» **Exercise brief**:
Output the data word for word. Begin at its first line and end at the line with "AgEuCaSi₃ [Fmmm, #69], (010)".
Data for processing Start Marker
First-principles data

cubic perovskite NbBaO₃ [Pm-3m, #221], (211) face / DFT (r2SCAN) / E_vac − EF 2.55 eV
Hf3Ta2Ge3 [P63/mcm], (10-10) surface / r2SCAN+rVV10 / E_vac − EF 4.78 eV
AgEuCaSi₃ [Fmmm, #69], (010) face / DFT (r2SCAN) / E_vac − EF 2.83 eV
Ga₃FeMn₄ [P-31m, #162], (10-12) face / DFT (r2SCAN) / E_vac − EF 4.44 eV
DFT results

| Crystal | Space group | Case | Theory | Remark | Result | experimental value |
|---|---|---|---|---|---|---|
| ordered Cd₀.₅Zn₀.₅Se | P3m1 | - | PBE+D3 | - | calculated bandgap energy 0.68 eV | Cd0.5Zn0.5Se (alloy, F-43m): band gap 2.1 eV (experimental value quoted from Adachi's 2009 compilation) |
| HfS₂Se₆Sn₃ | P3m1 | - | PBE+D3(BJ) | - | directional harmonic mean hole mass ⟨1/mh*⟩⁻¹ 0.536 m_0 | - |
| NbO₅Ta | Pmc2₁ | - | r2SCAN | - | volume 17.2 Å³ per atom | - |
| Cd₂Mg₃S₃Se₃Zn | Cm | under uniaxial strain of +3% in the [010] direction, other dimensions fixed | HSE06@PBE | - | calculated bandgap energy 2.47 eV | - |
| GaInTe₄Zn | C2 | biaxial ε∥ = -1.5%, (001) plane | PBEsol | - | volume 30.4 Å³ per atom | - |
| Ba₂O₆SnTi | P4mm | - | PBEsol | - | volume 13.5 Å³ per atom | - |
| α-GeS | - | - | GLLB-SC | - | directional harmonic mean hole mass ⟨1/mh*⟩⁻¹ 0.648 m_0 | hole mass 1.59 m_e (orthorhombic layered, along b, 77 K, ARPES) |
| ordered Sn₀.₅Si₀.₅O₂ | C2 | - | PBE | doubtful | directional harmonic mean hole mass ⟨1/mh*⟩⁻¹ 6.589 m_0 | - |
| AuPt | P4/mmm | +1% biaxial strain in (110), no Poisson relaxation | PBEsol | - | near-Fermi-level density of states (DOS, window half-width ≈ 0.2 eV) 0.834 states/eV per atom; average band velocity magnitude at EF 4.815 10⁵ m/s; strain energy per atom 4.508 meV per atom; mean in-plane normal stress in the tension-positive convention 4.396 GPa | - |
| AlAsGaN | P3m1 | biaxial ε∥ = -1%, (0001) plane | PBEsol | - | frequency of the lowest Γ-point optical mode (negative values denote imaginary frequencies) 83.45 cm^-1 | - |
| In3GaTe2Se2 | P3m1 | +2% uniaxial strain along [1-100] | HSE06@PBE | - | calculated bandgap energy 0.66 eV | - |
| CdCrMnO4 | C2/c | - | PET-OMat-S (machine-learned potential) | without LO-TO splitting | highest phonon wavenumber at q = 0 (without LO–TO splitting) 639 cm^-1 | - |
| BaF₁₁LiMn₂ | I4/mcm | - | PBE+U | - | max. atomic spin moment ms 2.950 Bohr magnetons | - |
| Si₂TiV | R3̄m | - | LAK | - | calculated bandgap energy 0.00 eV | - |
| moissanite-6H (CSi) | - | initialized in the P63mc phase | PET-OMAD-S (machine-learned potential) | - | bulk modulus B0 213 GPa | bulk modulus 226 GPa (6H polytype, single crystal, 300 K, single-crystal XRD in diamond anvil cell) |
| LiOTeY | P3m1 | - | LDA (VWN) | - | calculated smallest direct gap 0.431 eV | - |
Data for processing End Marker
» **Task output**:
First-principles data

cubic perovskite NbBaO₃ [Pm-3m, #221], (211) face / DFT (r2SCAN) / E_vac − EF 2.55 eV
Hf3Ta2Ge3 [P63/mcm], (10-10) surface / r2SCAN+rVV10 / E_vac − EF 4.78 eV
AgEuCaSi₃ [Fmmm, #69], (010) face / DFT (r2SCAN) / E_vac − EF 2.83 eV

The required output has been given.